Below are the records; output them exactly from the first line through the line with "energy 1.57 eV |", stopping there.

Material provided:

_ _ _ _

Simulation summary

| compound | symmetry | system | experimental value | functional | remark | result |
|---|---|---|---|---|---|---|
| Ti$_{3}$AuC | Cmcm, No. 63 | - | - | r2SCAN+SOC | - | density of states within about 0.4 eV of the Fermi level 0.693 states/eV per atom |
| Hf$_{4}$InGeN$_{2}$ | P$\bar{6}$m2, No. 187 | neutral In-site vacancy (VIn), 32-atom cell, μ$_{i}$ = μ$_{i}$(pure element) | - | MACE-MPA-0 (machine-learned potential) | - | defect formation energy 1.57 eV |
| WAlO$_{4}$ | Cmmm, No. 65 | Si at the O position (SiO) (next to 1 Al and 2 W), Si doping level: 25% | - | r2SCAN+SOC | - | density of states within about 0.4 eV of the Fermi level 0.287 states/eV per atom |
| Ta$_{2}$Nb$_{4}$C$_{3}$N$_{3}$ | P$\bar{3}$m1, No. 164 | neutral Nb-site vacancy (VNb) (site 1 of 2), 48-atom supercell | - | SG4 | - | density of states within about 0.4 eV of the Fermi level 0.309 states/eV per atom |
| HfCuAl$_{2}$ | P4/mmm, No. 123 | - | - | DFT (LDA) | - | density of states within about 0.4 eV of the Fermi level 0.377 states/eV per atom |
| ZrTi$_{3}$Fe$_{2}$As$_{3}$ | Amm2, No. 38 | - | - | DFT-HSE06 | - | net moment 0.58 μB/atom |
| Sn$_{3}$Si$_{4}$C$_{3}$ | P1, No. 1 | Ge at the C position (GeC) (site 3 of 3), substituted fraction x = 1/9 | - | DFT-HSE06 | doubtful: it includes the strain energy of another functional's geometry | substitution energy -0.48 eV |
| MnPt2Zn8 | Immm | (010) surface, 10.5 Å film | - | HISS | not the ground state; doubtful | spin polarisation near the Fermi level 4.95 % |
| La2CoMnO6 | R-3 | - | La2CoMnO6 (P21/c): saturation moment per atom 0.568 μB (powder, 5 K, vibrating-sample magnetometry at 5 T) | DFT-HSE06 | - | net moment 0.60 μB/atom |
| RuFeCoGa | F$\bar{4}$3m, No. 216 | Zn at the Co position (ZnCo), Zn doping level: 25% | - | DFT-PBEsol | - | density of states within about 0.4 eV of the Fermi level 0.583 states/eV per atom; spin polarisation near the Fermi level -13.86 %; net spin moment of the cell 16.78 μB; largest spin moment on one atom 2.781 μB |
| ordered Cd$_{0.25}$Zn$_{0.75}$S$_{0.5}$Se$_{0.5}$ | Cm, No. 8 | (010)-oriented surface, t$_{film}$ = 9.9 Å | - | DFT-r2SCAN | - | surface energy 0.44 J/m2 |
| Cd3STe2 | P3m1 | (11-20) surface, 11.1 Å film | - | MGGAC | - | electron affinity 3.83 eV |
| TiGaAl | I4$_{1}$/amd, No. 141 | Mn at the Ti position (MnTi), substituted fraction x = 1/8 | - | DFT-HSE06 | - | substitution energy 1.25 eV |
| Au$_{4}$Cu$_{4}$In | I4/m, No. 87 | (100)-oriented surface, t$_{film}$ = 8.0 Å | - | DFT-r2SCAN | doubtful | density of states within about 0.2 eV of the Fermi level 0.291 states/eV per atom |
| MnCo$_{4}$Al$_{5}$ | P4/mmm, No. 123 | (110)-oriented surface, t$_{film}$ = 6.0 Å | - | MACE-MPA-0 (machine-learned potential) | - | surface energy 1.99 J/m2 |
| L12 MnPt$_{3}$ | Pm$\bar{3}$m, No. 221 | (311)-oriented surface, t$_{film}$ = 7.0 Å | - | DFT (LDA) | - | net moment 1.08 μB/atom |
| Ca2MnPt4Ga3 | P-4m2 | neutral N interstitial, 30-atom cell | - | PBEsol+DMFT | - | largest lasting moment of a d shell in the paramagnet 3.789 μB; largest instantaneous moment of a d shell 3.902 μB |
| NbIr$_{2}$Cu | I4/mmm, No. 139 | - | - | DFT-r2SCAN | - | bulk modulus 274 GPa |
| BaAg$_{3}$In | - | (100)-oriented slab, roughly 8 Å in thickness, outermost Ag sites occupied by Cu | - | HSEsol+SOC | - | work function 3.30 eV |
| Sr$_{2}$In$_{2}$O$_{5}$ | C2/m, No. 12 | (100)-oriented surface, t$_{film}$ = 9.6 Å | - | HSEsol | - | ionization energy 4.74 eV |
| Sc$_{3}$Au$_{2}$Ga$_{4}$ | C2/m, No. 12 | (001)-oriented surface, t$_{film}$ = 14.6 Å | - | rev-vdW-DF2 | - | work function 4.28 eV |
| La$_{2}$Sc$_{2}$Ge$_{2}$N | I4/mmm, No. 139 | (100)-oriented surface, t$_{film}$ = 4.4 Å | - | DFT-HSE06 | - | work function 2.48 eV |
| NbV$_{2}$C$_{2}$ | R$\bar{3}$m, No. 166 | (11$\bar{2}$0)-oriented surface, t$_{film}$ = 10.5 Å | - | DFT-PBEsol | - | work function 3.74 eV |
| CaPtZn$_{3}$ | Cmcm, No. 63 | - | - | DFT-HSE06 | doubtful: it includes the strain energy of another functional's geometry | energy of formation -0.49 eV/atom |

_ _ _ _

Output below:
Simulation summary

| compound | symmetry | system | experimental value | functional | remark | result |
|---|---|---|---|---|---|---|
| Ti$_{3}$AuC | Cmcm, No. 63 | - | - | r2SCAN+SOC | - | density of states within about 0.4 eV of the Fermi level 0.693 states/eV per atom |
| Hf$_{4}$InGeN$_{2}$ | P$\bar{6}$m2, No. 187 | neutral In-site vacancy (VIn), 32-atom cell, μ$_{i}$ = μ$_{i}$(pure element) | - | MACE-MPA-0 (machine-learned potential) | - | defect formation energy 1.57 eV |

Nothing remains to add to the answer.